About this exercise
Lines with "rhombohedral": copy each one from the listing below.

Data below

{"formula": "wurtzite aluminum nitride", "case": "+1% [1-100] uniaxial strain", "xc": "MEAM (force field)", "atomic volume [Å^3/atom]": 10.5, "experiment": "unstrained AlN (P63mc): volume 10.43 Å³/atom (diffraction)"}
{"formula": "Ga", "sg": "Cmce", "xc": "MACE-MPA-0 (machine-learned potential)", "atomic volume [Å^3/atom]": 20.2, "experiment": "volume 19.59 Å³/atom (diffraction)"}
{"formula": "rhombohedral BiSb3Se6", "sg": "R3m", "xc": "PET-OMat-S+D3(BJ) (machine-learned potential)", "atomic volume [Å^3/atom]": 26.9}
{"formula": "rhombohedral HfNi2Sn2Zr", "sg": "R3m", "xc": "MACE-MPA-0 (machine-learned potential)", "atomic volume [Å^3/atom]": 19.1}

Exercise answer
{"formula": "rhombohedral BiSb3Se6", "sg": "R3m", "xc": "PET-OMat-S+D3(BJ) (machine-learned potential)", "atomic volume [Å^3/atom]": 26.9}
{"formula": "rhombohedral HfNi2Sn2Zr", "sg": "R3m", "xc": "MACE-MPA-0 (machine-learned potential)", "atomic volume [Å^3/atom]": 19.1}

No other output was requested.